→ **TRY IT**:
Please answer these short questions from the text on Poisson distributions for source and background spectra.
(a) What is the expected number of counts from the source model?
(b) What is the expected number of counts for the background?
(c) Which line of code defines L?

→ **TEXT SEGMENT**:
The expected number of counts from the source model is $t_s (m_i + b_i)$, so the Poisson distribution for the source spectrum is:

# Source Poisson distribution
P1 = (ts*(mi+bi))**Si * exp(-(ts*(mi+bi))) / factorial(Si)

display(P1)

$\frac{1}{S_{i}!} \left(t_{s} \left(b_{i} + m_{i}\right)\right)^{S_{i}} e^{- t_{s} \left(b_{i} + m_{i}\right)}$

The expected number of counts for the background is $t_b b_i$:

P2 = (tb * bi)**Bi * exp(-(tb*bi)) / factorial(Bi)

display(P2)

$\frac{\left(b_{i} t_{b}\right)^{B_{i}}}{B_{i}!} e^{- b_{i} t_{b}}$

The joint probability of observing $S_i$ counts in the source spectrum and $B_i$ counts in the background spectrum is $P1 \times P2$. Let’s then take the logarithm of it, which is our log(likelihood) function:

P = P1 * P2

L = log(P).expand().simplify()

display(L)

→ **GIVEN INFORMATION**:

{"formula": "TaW2Mo", "sg": "Immm", "case": "(010) surface, 8.9 Å film", "xc": "vdW-DF3-opt1", "vacuum work function [eV]": 4.8}
{"formula": "Hf2N (dihafnium nitride)", "sg": "#58", "case": "(001) facet, 9.6 Å film", "xc": "DFT-r2SCAN", "vacuum work function [eV]": 3.3}
{"formula": "Ni2Se3Sn", "sg": "#164", "case": "(0001) facet, 15.2 Å film", "xc": "DFT-PBEsol", "vacuum work function [eV]": 4.6}
{"formula": "Ni3P", "case": "(001) film, about 10 Å thick", "xc": "DFT-HSE06", "vacuum work function [eV]": 4.2}
{"formula": "Cr3C2 (chrome carbide)", "sg": "#167", "case": "(0001) facet, 4.5 Å film", "xc": "PBEsol+SOC", "vacuum work function [eV]": 5.6}
{"formula": "WPt4Cu3", "sg": "I4/mmm", "case": "(100) surface, 9.7 Å film", "xc": "DFT-HSE06", "vacuum work function [eV]": 5.1}
{"formula": "Ta3Te2", "sg": "#139", "case": "sheet, 1 layer", "xc": "rVV10", "remark": "doubtful", "vacuum work function [eV]": 3.8}
{"formula": "GeHf4Si", "sg": "#97", "case": "(100) facet, 13.1 Å film", "xc": "DFT-PBEsol", "vacuum work function [eV]": 3.1}
{"formula": "TiNb2CN2", "sg": "I4/mmm", "case": "(110) surface, 8.7 Å film", "xc": "DFT-PBEsol", "vacuum work function [eV]": 3.3}
{"formula": "PdSnZr", "sg": "#62", "case": "(010) facet, 4.5 Å film", "xc": "rev-vdW-DF2", "vacuum work function [eV]": 4.6}
{"formula": "AuPdPtTi", "sg": "#119", "case": "(100) facet, 7.9 Å film", "xc": "r²SCAN+SOC", "vacuum work function [eV]": 4.7}
{"formula": "AuIn2Ni", "sg": "#164", "case": "(11-20) facet, 8.3 Å film", "xc": "r²SCAN+SOC", "vacuum work function [eV]": 4.3}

→ **RESULT FOR THIS TASK**:
(a) $t_s (m_i + b_i)$
(b) $t_b b_i$
(c) L = log(P).expand().simplify()